Wednesday, May 25, 2011

Reviews

Kurban Said's Ali and Nino sat on the shelf for a while. Other books came in, were devoured, and stacked for adding to our miniscule library. It was, I confess, added to the shelf because of its smoochy/swoony reviews and the fact that I was reading a biography of the author, never having heard of the book itself until I had begun the biography.

Since I am past the "smoochy/swoony" stage of my own life, I was cautious but hopeful. The story began in Baku prior to WWI and followed Ali, a young Muslim of high estate as he fell in love in with Nino, a Georgian princess who attended the nearby girl's school. The love story is both about the relationship between the two and about Ali's love for Baku and the careful balance that both made it possible and that bit into his own identity.

Was it a beautiful love story? I don't know. That part of the story and the alien culture to which both Ali and Nino belonged made it difficult for me to find my way into the story. Ali tells the story, sometimes obliquely, in terms of generalizations of temperment and culture with which it was challenging for me to empathize. Nino feels like a culture unto herself at times rather than a person.

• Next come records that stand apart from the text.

Calculated properties

According to DFT-LDA, a sheet of In2SeS has an electron affinity of 4.69 eV.
At the PBE0 level, Ge$_{3}$Si [No. 186] (+4.5% shear strain between [0001] and [1-100]) shows a computed smallest valence-to-conduction band gap at the same k-point of 1.381 eV.
According to GGA-PBEsol, In2AsSb [P3m1] (at 3 GPa) (remark: without LO-TO splitting) has a maximum zone-center phonon frequency (no LO-TO splitting) of 220 cm⁻¹.
According to GGA-PBE, K2MnPI [Ima2] (+1% biaxial strain in the (100) plane) (remark: not the ground state) has a maximum spin magnetic moment on a single atom of 3.967 Bohr magnetons, an E$_{strain}$ of 0.702 meV atom⁻¹ and an avg. in-plane stress (+ = tension) of 0.318 GPa.
According to GGA-PBE, indium gallium aluminum antimonide (In$_{3}$Ga$_{3}$AlSb$_{7}$) [No. 160] (-3% uniaxial strain along [0001], other dimensions held) has an E$_{strain}$ of 8.060 meV atom⁻¹ and a stress along the uniaxial loading direction (positive for tension) of -2.606 GPa.
According to PBE+D3(BJ), orthorhombic Au1 I1 Te2 [Pmma] ((010) plane strained biaxially by +1.5%) has an E$_{strain}$ of 2.688 meV atom⁻¹ and an avg. in-plane stress (+ = tension) of 0.932 GPa.
According to GGA-PBEsol, a 2D sheet of WMo$_{2}$S$_{4}$TeSe (+1.5% biaxial strain in its plane) has an average nearest-neighbor distance ⟨d$_{NN}$⟩ of 2.444 Å, a vertical height h between the lowest and highest atoms of 3.660 Å, a shortest center-to-vertex distance in the Mo coordination polyhedron of 2.387 Å and a maximum first-shell bond length around molybdenum of 2.715 Å.
According to rev-vdW-DF2, hafnium titanium niobium nitride (HfTiNb$_{2}$N$_{4}$) [No. 10] (+1% uniaxial strain along [001]) has a cell volume per atom of 10.7 Å^3/atom.
At the GGA-PBE level, the Co-Pt-Ni compound Co$_{2}$PtNi$_{5}$ [No. 123] shows a D(E) averaged from about 0.2 eV below to about 0.2 eV above E$_{F}$ of 1.443 states/eV per atom, a DOS spin polarization near E$_{F}$ of -76.71 % and a maximum spin magnetic moment on a single atom of 1.706 Bohr magnetons.
According to rev-vdW-DF2, Pt2SSeTe2 [Pm] (-1% biaxial strain in the (001) plane) has a cell volume per atom of 21.6 Å^3/atom.
According to GGA-PBE, oP10-iron tetraboride (+1.5% biaxial strain in the (010) plane) has a D(E) averaged from about 0.2 eV below to about 0.2 eV above E$_{F}$ of 0.312 states/eV per atom.
According to GGA-PBEsol, copper nickel oxide (CuNi$_{2}$O$_{4}$) [No. 227] has a magnetic moment of 0.11 μB per atom.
DFT results

## (10-10) NaGeSb surface in P6_3mc, no. 186, 3.5 Å film
r²SCAN results
ionization energy: 4.71 eV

With DFT-PBE, we obtain for Al3P2As (P3m1) a B_0 of 77 GPa.
With DFT-PBE, we obtain for L12 MnZn3 (Pm-3m) (on the lattice of VZn3) an electronic density of states near the Fermi level (within about 0.2 eV) of 0.581 states/eV per atom, an average electron speed at the Fermi level of 4.973 10⁵ m/s, a DOS spin polarization near E_F of -31.99 % and a largest local spin magnetic moment μ_spin of 2.928 μB. Experiment gives unstrained MnZn3 (α) an ordered moment of 2.5 μB (for Mn, neutron diffraction).
Calculations on WC-type molybdenum monocarbide with DFT-PBE (remark: without LO-TO splitting) yield a top zone-centre optical mode of 591 cm⁻¹.
Calculations on ordered In0.5Ga0.5Se (P4/mmm) with DFT (r2SCAN) yield a B_0 of 61 GPa.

formula  symmetry  case  theory  mean atomic volume [Å³ per atom]  lab value
NiSi2  Fm-3m  -1.2% biaxial strain in the (001) plane  DFT-LDA  13  unstrained NiSi2 (Fm-3m): volume 13.17 Å³/atom (diffraction)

First-principles data

Formula; Symmetry; Case; Method; Remark; Result
trigonal Y3PtPd2In3; P31m; V(Pd)^{0} center, 27-atom simulation cell; r2SCAN; -; density of states within about 0.4 eV of the Fermi level 0.635 states/eV per atom
hexagonal KLuO2; P63/mmc; (11-20) surface, 8.4 Å thick film; HSE06; -; "mean distance to the nearest neighbour 2.265 Å; distance between the film's outermost nuclei 8.231 Å; shortest distance between two atoms 2.083 Å"
Pb4SnSSe4; R3m; (11-20) surface, 8.5 Å film; r2SCAN; -; surface energy 0.25 J/m2
cubic Y4N3; Pm-3m; O(N) center, sublattice concentration 1/24; r2SCAN+D3(BJ)-ATM; doubtful; density of states within about 0.4 eV of the Fermi level 0.342 states/eV per atom
Sr3PdSn3Bi2; -; slab model of the (10-10) surface, ≈14-Å-thick layer with the outermost Sr substituted by Ca, indices in the ordered crystal's lattice basis; r2SCAN; -; density of states within about 0.2 eV of the Fermi level 0.287 states/eV per atom
Sc2NbSi2; P4/mbm; Zr substituting for Sc, 1 in 12; r2SCAN+SOC; doubtful: it includes the strain energy of another functional's geometry; substitution energy -0.47 eV
trigonal Ni3Cu2Ga; P-3m1; (10-10) surface, 10.3 Å thick film; PET-OMat-S (machine-learned potential); -; surface energy 1.88 J/m2
YMn2Ga2C; P4/mmm; -; r2SCAN; -; "lattice constant a 4.027 Å; lattice constant c 5.535 Å"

Simulation summary

At the PBEsol level, La2SiO5 (space group I41/amd) shows an effective mass of electrons of 0.68 m_e. According to GAM, ZrAs2O6F2 (space group P-3m1) has a mean electronic dielectric constant ε∞ of 2.968, a long-wavelength index of refraction (isotropic average) of 1.723 and a double refraction (ne − no) of -0.194. According to PET-OMat-S (machine-learned potential), ZnIn4N4S (space group R3m) has a c44 of 29.48 GPa, a Poisson's ratio (Hill) of 0.323, an aggregate compressional wave velocity VP of 5.216 km/s, a polycrystalline transverse sound velocity of 2.665 km/s and a θD from the mean sound velocity of 346.9 K. According to r2SCAN, LiBC4P4 (space group P-43m) has a mean atomic volume of 28.2 Å3/atom.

Simulation summary

Task: estimate the DFT (PBEsol) result for a P-for-Te substitution (next to 1 Hf and 2 Pt) in a sheet of HfPtSe3Te (with 25% phosphorus).
Answer: distance between the outermost atomic planes 3.659 Å, average of the 3 shortest interatomic distances from the doping site 2.458 Å and relative change in area per atom -2.012 %

Q: What does DFT (PBE) give for the (10-10) surface of Hf2ZrC3 [P-3m1] (11.4 Å film)?
A: The DOS near EF (about ±0.2 eV) is 0.494 states/eV per atom.

Q: What does r2SCAN+D3(BJ) give for Al5PAs3Sb [Cm] (remark: doubtful)?
A: The me* is 0.33 m_e.

Task: estimate the DFT (PBE) result for a PtCuGaAs(11-20) slab [P3m1] (3.8 Å thick).
Answer: work function Φ 4.50 eV

Task: estimate the DFT (PBEsol) result for a Zr2IrAuSn2(11-20) slab [R3m] (9.0 Å thick).
Answer: work function Φ 4.20 eV

Task: estimate the r2SCAN meta-GGA result for a neutral K vacancy in K2RhF6 [P-3m1] (27-atom cell).
Answer: DOS near EF (about ±0.4 eV) 0.378 states/eV per atom, electron spin polarization in an energy window around EF -83.33 %, total magnetization of the cell 4 μ_B and maximum local spin moment 0.721 μ_B

Q: What does r2SCAN meta-GGA give for a wurtzite MgSe(10-10) slab [P63mc] (14.6 Å thick)?
A: The E_vac − E_VBM is 6.51 eV.

Task: estimate the WC result for a Pb2SSe(11-20) slab [P3m1] (10.1 Å thick) (remark: doubtful: it includes the strain energy of another functional's geometry).
Answer: surface energy per unit area 0.14 J m-2

Task: estimate the DFT (PBEsol) result for the (0001) surface of A-type Lu2O3 [P-3m1] (5.8 Å film) (remark: doubtful: it includes the strain energy of another functional's geometry).
Answer: surface energy per unit area 0.92 J m-2

Q: What does r2SCAN+D4 give for neutral S on the Se site (site 2 of 3) in Cd6SSe5 [R3] (24-atom cell, chemical potentials of the pure elements) (remark: doubtful: it includes the strain energy of another functional's geometry)?
A: The formation energy E_f is -0.15 eV.

Q: What does DFT (PBE) give for the (110) surface of CsKSnCl6 [F-43m] (7.4 Å film)?
A: The surface energy per unit area is 0.06 J m-2.

Task: estimate the DFT (PBE) result for a CaAg(010) slab [Cmcm] (11.4 Å thick).
Answer: work function Φ 2.69 eV

Q: What does DFT (PBE) give for a C-for-N substitution (next to 6 Hf) in Hf3ZrN4 [Pm-3m] (with 12.5% carbon)?
A: The DOS near EF (about ±0.4 eV) is 0.300 states/eV per atom.

Task: estimate the DFT-LDA result for β-InSe [P63/mmc].
Answer: volume per atom 28.1 A^3/atom

Task: estimate the MACE-MPA-0 (machine-learned potential) result for Ta3Nb [Fm-3m].
Answer: modulus of rigidity (Hill average) 29.08 GPa, E_VRH 82.91 GPa, ω_max(Γ) of the simulation cell 171.0 1/cm, ΔE_mix vs. Im-3m Nb and Im-3m Ta -3.562 meV per atom, Poisson's ratio (Voigt–Reuss–Hill average) 0.425 and longitudinal acoustic velocity (polycrystalline average) 3.940 km/s

Task: estimate the HSEsol result for a B3 AlP(110) slab (9.7 Å thick).
Answer: E_vac − E_VBM 6.23 eV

Compound	Symmetry	Case	Method	Calculated bandgap [eV]
Co<sub>2</sub>GaHf<sub>2</sub>InIr<sub>2</sub>	P-4m2	+2% biaxial strain parallel to (001)	r²SCAN	0.00
C<sub>2</sub>PbSnTi<sub>4</sub>	P2/m	-	PBEsol+DMFT	0.00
Computed values

Calculations on Al8PAs3Sb4 [C2] (-0.75% uniaxial strain along [010]) with r2SCAN yield a reciprocal of the direction-averaged inverse hole effective mass of 0.267 m₀, an E_strained − E_unstrained of 0.323 meV/atom and a longitudinal stress in uniaxial tension (+) or compression (−) of -0.525 GPa.
With PET-OMAD-S (machine-learned potential), we obtain for CsKNaYCl6 [F-43m, no. 216] a cell volume per atom of 29.8 Å³/atom.
Calculations on Ag2Au5 [R-3m, no. 166] with HSE06 (remark: doubtful: it includes the strain energy of another functional's geometry) yield a formation energy from the elements of -0.02 eV per atom.
With PBEsol, we obtain for La2Ru3CoIn4 [P-4m2, no. 115] a cell volume per atom of 21.4 Å³/atom.
With PET-OMAD-S (machine-learned potential), we obtain for HgSnBi2 [Fm-3m, no. 225] (remark: without LO-TO splitting) a highest optical phonon frequency at Γ of 85 1/cm.
With SevenNet-0 (machine-learned potential), we obtain for BaGa2PbO6 [R-3] an arithmetic mean of the Voigt and Reuss shear moduli of 34.68 GPa, a VRH Young's modulus of 91.99 GPa, an elastic stiffness c11 of 176.5 GPa, an elastic stiffness c12 of 84.77 GPa, an elastic stiffness c13 of 43.01 GPa and an elastic stiffness c33 of 125.3 GPa.
Calculations on Co7Fe [Imm2, no. 44] with MACE-MPA-0 (machine-learned potential) yield a cell volume per atom of 11.0 Å³/atom.
With PBEsol, we obtain for VO [F-43m, no. 216] (remark: not the ground state; doubtful) a total-energy difference E − E_R-3m of 113.1 meV/atom.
First-principles data

Calculations on HfFeAl [Cmcm] with r2SCAN yield a total magnetic moment per atom of 0.00 μB/atom.

With r2SCAN+rVV10, we obtain for K3BiAs6Se12 [P-3] a total magnetic moment per atom of 0.00 μB/atom.

With HSE06+D3, we obtain for Au2(SeO3)2(SeO4) [Cmc21] a total magnetic moment per atom of 0.00 μB/atom.

Calculations on CuAu-ordered Ga0.5Al0.5As with HSEsol yield a total magnetic moment per atom of 0.00 μB/atom.

With r2SCAN+rVV10, we obtain for KCo2N2 [I4/mcm] a total magnetic moment per atom of 0.00 μB/atom.

With r2SCAN, we obtain for Li2ZnF4 [Imma] a total magnetic moment per atom of 0.00 μB/atom.

With rev-vdW-DF2, we obtain for Al4C2SeS [P3m1] a total magnetic moment per atom of 0.00 μB/atom.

Despite these places were I slipped over the surface without sinking into the heart of the story, Ali's elegy for a place that used to be reasonable, safe, and welcoming proved to be the love story that I found most compelling. Without Baku, there could be no successful relationship with Nino and therefore, no place for Ali.

By the end, it was a heartbreaking indictment of the constant struggle for these places in which we can exist, coexist, and flourish.